35 Years of the Comic Strip, the Greatest Comedy Club of All Time!

by Jeffrey Gurian ; Richie Tienken

Pub Date: Oct. 1st, 2012
ISBN: 978-1-62087-074-7
Publisher: Skyhorse Publishing

Brief, repetitive interviews with comedians recalling the club that gave them their starts.

Consider this a vanity project commemorating the 35th year of the Comic Strip in Manhattan (a milestone it passed in 2011), with the club’s owner (Tienken) credited as co-author, leaving the questioning and transcribing to comedy writer Gurian (co-author: Filthy, Funny and Totally Offensive, 2007). Comedians who cut their teeth at the club still feel a great allegiance to it, so the authors have access to some of the biggest names in comedy, including Jerry Seinfeld, Billy Crystal, Chris Rock and Ray Romano. (Conspicuously absent is Eddie Murphy, though Tienken’s long association as his manager receives frequent mentions.) While the interviews provide a cumulative sense of what it takes to make the leap from comedy clubs to bigger projects, as well as how a comedian might get his foot in the door in the first place (perseverance would seem to be a key, and being very funny helps), there are few laughs along the way and lots of instances of the same old names. Part of the problem is the question-and-answer format, with most of the interviews starting with some version of, “What year did you start performing comedy and what are your earliest memories of The Comic Strip?”—and ending with, “Tell me about Richie Tienken.” Seinfeld says of the club, “They were happy to have us, we were happy to have them, and we were one, big happy family.” George Wallace says Seinfeld is “the nicest guy in the world.” Gilbert Gottfried, the only one who refuses to play it straight (and, thus, the funniest), says, “Seinfeld was the star of The Comic Strip.
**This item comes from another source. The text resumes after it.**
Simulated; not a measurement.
{"formula": "NaTiO2", "space_group": "C2/m", "property": "refractive index and optical absorption", "method": {"name": "r²SCAN+U by independent particles, moved to HSE06's gap, without excitons, local fields, phonons or spin–orbit coupling", "program": "dft", "known_error": "We have no test on magnets, and in our tests on 54 other crystals with direct gaps over 1.2 eV, it missed the refractive index measured below the gap by 3% on average."}, "notes": ["In a magnet one shift for all transitions is crude, and those within an ion's own shell, which colour many such crystals, are missing.", "HSE06 can hold up moments and open a false gap in a compound that is really a metal, as many with one d electron or a mixed valence are.", "The onsets share the error of HSE06's gap. In our tests on seven magnetic oxides of Ti or V, HSE06's gap was 0.9 to 2.2 eV wider than the measured one.", "The remaining notes are on the crystal's structure and ground state.", "r²SCAN+U can choose the wrong magnetic order, or give one to a crystal that really has none.", "A U can give moments to a compound with one d electron that really has none, as it does the metal SrVO₃, and VO₂, whose ions really pair.", "With a U, an order of the d orbitals can distort a crystal far more than it really does."], "values": {"refractive_index_at_long_wavelengths": 1.99, "electronic_permittivity": 3.95, "refractive_index_at_589_nm": 2.11, "refractive_index_at_589_nm_by_polarisation": {"nearly perpendicular to the ab plane": 1.9, "at 8° from a": 2.14, "along b": 2.27}, "birefringence_at_long_wavelengths": 0.207, "birefringence_at_589_nm": 0.376, "abbe_number": null, "onset_of_direct_absorption_at_1_per_μm_eV": 2.44, "onset_above_band_gap_eV": 0.17, "onset_of_direct_absorption_at_10_per_μm_eV": 2.72, "direct_absorption_at_589_nm_per_μm": 0, "efficiency_of_an_ideal_solar_cell_0.5_μm_thick_by_direct_absorption_percent": 12.5}, "structure": {"cell": {"a": 5.327, "b": 3.124, "c": 5.58, "beta": 107.94}, "sites": [["Na", "2a", 0, 0, 0], ["Ti", "2d", 0, 0.5, 0.5], ["O", "4i", 0.2399, 0, 0.7001]], "relaxed_in": "r²SCAN+U (U = 1.4 eV on Ti)", "starting_structure": "a calculated one from the Materials Project"}, "ground_state": {"method": "r²SCAN+U", "program": "dft", "energy_above_hull_meV_per_atom": 0, "magnetic_order": "antiferromagnetic"}, "notes_on_the_results": {"notes": ["Every transition is moved up by 0.85 eV, which makes the least direct gap 2.38 eV, as in HSE06. The band gap in HSE06 is 2.26 eV, and without phonons nothing is absorbed between the two.", "The transition across r²SCAN+U's least direct gap is weak: its Kane energy 2|p|²/m is 0.01 eV, as a mean over polarisations. No transition at that point up to 3.0 eV higher has a mean Kane energy of 1 eV.", "Some polarisation reaches 1 per μm at 2.41 eV, and at 2.53 eV all of them do, a spread of 0.12 eV. The first polarisation lies along b and the last at 53° from a, 90° apart.", "Up to 9 eV, the mean ε₂, smoothed, has peaks of 1.8 at 2.9 eV, 1.1 at 3.6 eV, 0.90 at 4.7 eV and 3.2 at 6.3 eV.", "The mean index rises by 0.2360 from 656 to 486 nm, for an Abbe number of 4.7, which doesn't count, since the crystal absorbs at or near those wavelengths.", "Sunlight (AM1.5G) offers 9.5 mA/cm² above the band gap of 2.26 eV, of which a film 500 nm thick on a mirror, with no reflection at its front, absorbs 6.9 by direct transitions. With only the radiative loss of a perfect absorber with that gap, a film's efficiency would be 12.5%.", "The remaining notes are on the crystal's structure and ground state.", "The crystal's structure is within 0.1 Å of space group R-3m.", "The crystal's relaxation began in space group R-3m with 4 atoms in the primitive cell, and didn't keep that symmetry."]}, "run_times": {"this_property": ["HSE06 single point with band energies (16 atoms, 49 k-points, bands at 8 k-points, spin-polarised): 37 s on 16 vCPUs (AMD EPYC).", "r²SCAN+U single point with independent-particle optics, 2 runs (16 atoms, 240 k-points, spin-polarised): 25 s (1 k-point for the optics, 42 empty bands) and 31 min (62 empty bands) on 16 vCPUs.", "Together these used 8.5 vCPU-hours."]}}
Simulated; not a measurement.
{"formula": "Li2Ba3V2O7Cl4", "space_group": "C2/m", "property": "effective masses", "method": {"name": "r²SCAN without spin–orbit coupling or phonons, as the bare bands' conductivity masses, averaged over each edge's carriers at 300 K", "program": "The DFT code and BoltzTraP2 26.3.1"}, "notes": ["A carrier's mass is the harmonic mean over directions.", "The distance to the next band is the least at one k-point, among the states within 0.1 eV of the edge.", "A density-of-states mass gives the effective density of states at 300 K, and can lie under the conductivity mass where a band isn't parabolic.", "Values are capped at 50 mₑ. A heavier mass is only rough, and the interpolation's noise can make it far too light.", "Coordinates of k are in the reciprocal axes of the conventional cell.", "The remaining notes are on the crystal's structure and ground state.", "In a chromate or an alkali metal's vanadate, the gap in r²SCAN can be too wide, as four were by 15 to 23% in our tests."], "caution": "Some of these results are doubtful; see the notes after them.", "values": {"electron_mass_mₑ": 10, "electron_masses_by_direction_mₑ": {"along a": 4.9, "along b": 11, "along c": "over 50"}, "electron_density_of_states_mass_mₑ": 5.9, "effective_density_of_conduction_states_at_300_K_per_cm3": 3.6e+20, "conduction_bottom_at": "zone-boundary point k = (0, 0, 0.5)", "distance_to_the_next_conduction_band_eV": 0.02, "hole_mass_mₑ": 37, "hole_masses_by_direction_mₑ": {"along b": 15, "along c": "over 50", "along a": "over 50"}, "hole_density_of_states_mass_mₑ": 14, "effective_density_of_valence_states_at_300_K_per_cm3": 1.4e+21, "valence_top_at": "zone-boundary point k = (0.5, 0.5, −0.5)", "distance_to_the_next_valence_band_eV": 0.11}, "structure": {"cell": {"a": 16.102, "b": 5.779, "c": 14.409, "beta": 90.33}, "sites": [["Li", "4e", 0.25, 0.25, 0], ["Li", "4i", 0.1973, 0, 0.3835], ["Ba", "2a", 0, 0, 0], ["Ba", "2c", 0, 0, 0.5], ["Ba", "4i", 0.3646, 0, 0.7727], ["Ba", "4i", 0.365, 0, 0.2204], ["V", "4i", 0.0032, 0, 0.2484], ["V", "4i", 0.1893, 0, 0.6268], ["O", "4i", 0.0882, 0, 0.6794], ["O", "4i", 0.0872, 0, 0.318], ["O", "4i", 0.1701, 0, 0.5128], ["O", "8j", 0.0022, 0.2327, 0.178], ["O", "8j", 0.242, 0.2352, 0.6647], ["Cl", "4i", 0.185, 0, 0.8794], ["Cl", "4i", 0.1878, 0, 0.1211], ["Cl", "4i", 0.3837, 0, 0.9985], ["Cl", "4i", 0.4957, 0, 0.3847]], "relaxed_in": "r²SCAN", "starting_structure": "a measured one from the Crystallography Open Database"}, "ground_state": {"method": "r²SCAN", "program": "dft", "energy_above_hull_meV_per_atom": 0, "magnetic_order": "none"}, "notes_on_the_results": {"notes": ["Electrons, whose edge lies at the zone-boundary point k = (0, 0, 0.5): 4.88 mₑ along a, 11.1 along b and 260 along c, with a harmonic mean of 10.0. Their density-of-states mass, with all bands and valleys, is 5.94 mₑ. At the edge's own wavevector, the next band lies 0.10 eV higher. Among the states within 0.1 eV of the edge, that vertical distance falls to about 0.02 eV.", "Holes, whose edge lies at the zone-boundary point k = (0.5, 0.5, −0.5): 15.4 mₑ along b, 68 along c and 720 along a, with a harmonic mean of 37.0. Their density-of-states mass, with all bands and valleys, is 14.5 mₑ. At the edge's own wavevector, the next band lies 0.31 eV lower. Among the states within 0.1 eV of the edge, that vertical distance falls to about 0.11 eV."], "on_the_method": {"known_error": "We have no test on bands as narrow as its electrons' and holes', whose masses depend strongly on the functional, and whose real carriers often hop as small polarons."}}, "run_times": {"this_property": ["r²SCAN single point with band energies, 4 runs (36 atoms, 16 k-points): from 16 s (bands at 28 k-points) to 1.7 min (bands at 320 k-points) on 16 vCPUs (AMD EPYC), summing to 3.8 min.", "r²SCAN single point with band energies (36 atoms, 16 k-points, bands at 1 k-point): 21 s on 4 vCPUs (AMD EPYC).", "BoltzTraP2, band interpolation and Boltzmann transport (36 atoms, 12 bands, 108 irreducible k-points): 4 s on 4 vCPUs (AMD EPYC).", "Together these used 63 vCPU-minutes."]}}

And it seemed like 99 percent of the comedians who were Comic Strip regulars would talk exactly like him…even the girls.” Among other revelations, the family of Chris Rock knows him as “Chrissy.” Toward the end, there’s also an interview with the club’s landlord, who says that he’s been to “only one” show there: “I have a feeling I must have missed some of the highlights.”

For friends and extended family of “the most legendary comic club there ever was.”